Search code examples
c#.netasynchronouswindows-servicestpl-dataflow

How to implement a continuous producer-consumer pattern inside a Windows Service


Here's what I'm trying to do:

  • Keep a queue in memory of items that need processed (i.e. IsProcessed = 0)
  • Every 5 seconds, get unprocessed items from the db, and if they're not already in the queue, add them
  • Continuous pull items from the queue, process them, and each time an item is processed, update it in the db (IsProcessed = 1)
  • Do this all "as parallel as possible"

I have a constructor for my service like

public MyService()
{
    Ticker.Elapsed += FillQueue;
}

and I start that timer when the service starts like

protected override void OnStart(string[] args)
{
    Ticker.Enabled = true;
    Task.Run(() => { ConsumeWork(); });
}

and my FillQueue is like

private static async void FillQueue(object source, ElapsedEventArgs e)   
{
    var items = GetUnprocessedItemsFromDb();
    foreach(var item in items)
    {
        if(!Work.Contains(item))
        {
            Work.Enqueue(item);
        }   
    }
}

and my ConsumeWork is like

private static void ConsumeWork()
{
    while(true)
    {
        if(Work.Count > 0)
        {
            var item = Work.Peek();
            Process(item);
            Work.Dequeue();
        }
        else
        {
            Thread.Sleep(500);
        }
    }
}

However this is probably a naive implementation and I'm wondering whether .NET has any type of class that is exactly what I need for this type of situation.


Solution

  • Though @JSteward' answer is a good start, you can improve it with mixing up the TPL-Dataflow and Rx.NET extensions, as a dataflow block may easily become an observer for your data, and with Rx Timer it will be much less effort for you (Rx.Timer explanation).

    We can adjust MSDN article for your needs, like this:

    private const int EventIntervalInSeconds = 5;
    private const int DueIntervalInSeconds = 60;
    
    var source =
        // sequence of Int64 numbers, starting from 0
        // https://msdn.microsoft.com/en-us/library/hh229435.aspx
        Observable.Timer(
            // fire first event after 1 minute waiting
            TimeSpan.FromSeconds(DueIntervalInSeconds),
            // fire all next events each 5 seconds
            TimeSpan.FromSeconds(EventIntervalInSeconds))
        // each number will have a timestamp
        .Timestamp()
        // each time we select some items to process
        .SelectMany(GetItemsFromDB)
        // filter already added
        .Where(i => !_processedItemIds.Contains(i.Id));
    
    var action = new ActionBlock<Item>(ProcessItem, new ExecutionDataflowBlockOptions
        {
            // we can start as many item processing as processor count
            MaxDegreeOfParallelism = Environment.ProcessorCount,
        });
    
    IDisposable subscription = source.Subscribe(action.AsObserver());
    

    Also, your check for item being already processed isn't quite accurate, as there is a possibility to item get selected as unprocessed from db right at the time you've finished it's processing, yet didn't update it in database.

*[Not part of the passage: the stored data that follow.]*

{"formula": "AgMnO2", "sg": "C2/m", "case": "at 300 K", "xc": "r²SCAN+U", "median mean free path of heat-carrying phonons [nm]": 52, "median heat-carrier speed [km s⁻¹]": 3.8, "thermal-conductivity-weighted median phonon lifetime [ps]": 14}
{"formula": "CdI2-type tin diselenide", "case": "at 600 K", "xc": "r²SCAN+rVV10", "median mean free path of heat-carrying phonons [nm]": 15, "median heat-carrier speed [km s⁻¹]": 2.3, "thermal-conductivity-weighted median phonon lifetime [ps]": 5.1}
{"formula": "Cr2O6Sr3", "sg": "I4/mmm", "case": "at 600 K", "xc": "r²SCAN+U", "median mean free path of heat-carrying phonons [nm]": 7.9, "median heat-carrier speed [km s⁻¹]": 3.2, "thermal-conductivity-weighted median phonon lifetime [ps]": 2.2}
{"formula": "CaBi4Si3O13", "sg": "P63", "case": "at 300 K", "xc": "r²SCAN", "median mean free path of heat-carrying phonons [nm]": 7.1, "median heat-carrier speed [km s⁻¹]": 1.9, "thermal-conductivity-weighted median phonon lifetime [ps]": 2.6}
{"formula": "La2MgO6Pt", "sg": "P2_1/c", "case": "at 600 K", "xc": "r²SCAN", "median mean free path of heat-carrying phonons [nm]": 24, "median heat-carrier speed [km s⁻¹]": 2.8, "thermal-conductivity-weighted median phonon lifetime [ps]": 7.0}
{"formula": "Mg2O8V3", "sg": "C2/m", "case": "at 300 K", "xc": "r²SCAN+U", "median mean free path of heat-carrying phonons [nm]": 29, "median heat-carrier speed [km s⁻¹]": 4.6, "thermal-conductivity-weighted median phonon lifetime [ps]": 5.7}
{"formula": "Ba2YNbO6 (BYNO)", "sg": "I4/m", "case": "at 300 K", "xc": "r²SCAN", "median mean free path of heat-carrying phonons [nm]": 1.6, "median heat-carrier speed [km s⁻¹]": 2.4, "thermal-conductivity-weighted median phonon lifetime [ps]": 0.66}
{"formula": "NiO6TeZr", "sg": "P-31c", "case": "at 600 K", "xc": "r²SCAN+U", "median mean free path of heat-carrying phonons [nm]": 9.5, "median heat-carrier speed [km s⁻¹]": 3.1, "thermal-conductivity-weighted median phonon lifetime [ps]": 3.2}
{"formula": "FeLa4OS6", "sg": "Cm", "case": "at 300 K", "xc": "r²SCAN", "median mean free path of heat-carrying phonons [nm]": 16, "median heat-carrier speed [km s⁻¹]": 1.9, "thermal-conductivity-weighted median phonon lifetime [ps]": 8.5}
{"formula": "MgPt2Sb2Zr", "sg": "I-42d", "case": "at 600 K", "xc": "r²SCAN", "median mean free path of heat-carrying phonons [nm]": 40, "median heat-carrier speed [km s⁻¹]": 2.2, "thermal-conductivity-weighted median phonon lifetime [ps]": 15}
{"formula": "pyrite-type N2Si", "case": "at 600 K", "xc": "r²SCAN", "median mean free path of heat-carrying phonons [nm]": 41, "median heat-carrier speed [km s⁻¹]": 8.1, "thermal-conductivity-weighted median phonon lifetime [ps]": 5.3}
{"formula": "Hg(OH)F (mercury(II) hydroxide fluoride)", "sg": "P2_12_12_1", "case": "at 300 K", "xc": "r²SCAN", "median mean free path of heat-carrying phonons [nm]": 11, "median heat-carrier speed [km s⁻¹]": 1.7, "thermal-conductivity-weighted median phonon lifetime [ps]": 8.6}
{"formula": "F6PtRh", "sg": "P-1", "case": "at 300 K", "xc": "r²SCAN", "median mean free path of heat-carrying phonons [nm]": 30, "median heat-carrier speed [km s⁻¹]": 2.8, "thermal-conductivity-weighted median phonon lifetime [ps]": 9.6}
{"formula": "IrO6PdSr2", "sg": "C2/m", "case": "at 600 K", "xc": "r²SCAN", "median mean free path of heat-carrying phonons [nm]": 17, "median heat-carrier speed [km s⁻¹]": 2.8, "thermal-conductivity-weighted median phonon lifetime [ps]": 6.1}
{"formula": "Ca4Bi2O9", "sg": "P-3c1", "case": "at 600 K", "xc": "r²SCAN", "median mean free path of heat-carrying phonons [nm]": 29, "median heat-carrier speed [km s⁻¹]": 2.8, "thermal-conductivity-weighted median phonon lifetime [ps]": 11}
{"formula": "orthorhombic lead bismuth niobate", "case": "at 300 K", "xc": "r²SCAN", "median mean free path of heat-carrying phonons [nm]": 1.1, "median heat-carrier speed [km s⁻¹]": 1.8, "thermal-conductivity-weighted median phonon lifetime [ps]": 0.66}
{"formula": "ClO8Pr3Si2", "sg": "C2/c", "case": "at 600 K", "xc": "r²SCAN", "median mean free path of heat-carrying phonons [nm]": 4.0, "median heat-carrier speed [km s⁻¹]": 2.6, "thermal-conductivity-weighted median phonon lifetime [ps]": 1.7}
{"formula": "AuGeSc", "sg": "F-43m", "case": "at 600 K", "xc": "r²SCAN", "median mean free path of heat-carrying phonons [nm]": 95, "median heat-carrier speed [km s⁻¹]": 2.1, "thermal-conductivity-weighted median phonon lifetime [ps]": 46}
{"formula": "AgCrHfS4", "sg": "Imma", "case": "at 600 K", "xc": "r²SCAN", "median mean free path of heat-carrying phonons [nm]": 22, "median heat-carrier speed [km s⁻¹]": 2.2, "thermal-conductivity-weighted median phonon lifetime [ps]": 10}
{"formula": "Ba4FeO10Ti2", "sg": "Cmce", "case": "at 600 K", "xc": "r²SCAN+U", "median mean free path of heat-carrying phonons [nm]": 5.1, "median heat-carrier speed [km s⁻¹]": 2.5, "thermal-conductivity-weighted median phonon lifetime [ps]": 2.3}
{"formula": "AgMnS4Sn", "sg": "Imma", "case": "at 300 K", "xc": "r²SCAN", "median mean free path of heat-carrying phonons [nm]": 42, "median heat-carrier speed [km s⁻¹]": 2.1, "thermal-conductivity-weighted median phonon lifetime [ps]": 15}
{"formula": "MgN4WZn2", "sg": "I-42m", "case": "at 600 K", "xc": "r²SCAN", "median mean free path of heat-carrying phonons [nm]": 92, "median heat-carrier speed [km s⁻¹]": 3.2, "thermal-conductivity-weighted median phonon lifetime [ps]": 26}
{"formula": "GaNd3NiS7", "sg": "P6_3", "case": "at 600 K", "xc": "r²SCAN", "median mean free path of heat-carrying phonons [nm]": 16, "median heat-carrier speed [km s⁻¹]": 2.2, "thermal-conductivity-weighted median phonon lifetime [ps]": 6.4}
{"formula": "GaO8RuSr4", "sg": "Cmmm", "case": "at 300 K", "xc": "r²SCAN", "median mean free path of heat-carrying phonons [nm]": 27, "median heat-carrier speed [km s⁻¹]": 3.2, "thermal-conductivity-weighted median phonon lifetime [ps]": 8.3}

In this case item will be removed from Queue<T>, and after that added there again by producer, this is why I've added the ConcurrentBag<T> to this solution (HashSet<T> isn't thread-safe):

    private static async Task ProcessItem(Item item)
    {
        if (_processedItemIds.Contains(item.Id))
        {
            return;
        }
    
        _processedItemIds.Add(item.Id);
        // actual work here
    
        // save item as processed in database
    
        // we need to wait to ensure item not to appear in queue again 
        await Task.Delay(TimeSpan.FromSeconds(EventIntervalInSeconds * 2));
    
        // clear the processed cache to reduce memory usage
        _processedItemIds.Remove(item.Id);
    }
    
    public class Item
    {
        public Guid Id { get; set; }
    }
    
    // temporary cache for items in process
    private static ConcurrentBag<Guid> _processedItemIds = new ConcurrentBag<Guid>();
    
    private static IEnumerable<Item> GetItemsFromDB(Timestamped<long> time)
    {
        // log event timing
        Console.WriteLine($"Event # {time.Value} at {time.Timestamp}");
    
        // return items from DB
        return new[] { new Item { Id = Guid.NewGuid() } };
    }
    

    You can implement cache clean up in other way, for example, start a "GC" timer, which will remove processed items from cache on regular basis.

    To stop events and processing items you should Dispose the subscription and, maybe, Complete the ActionBlock:

    subscription.Dispose();
    action.Complete();
    

    You can find more information about Rx.Net in their guidelines on github.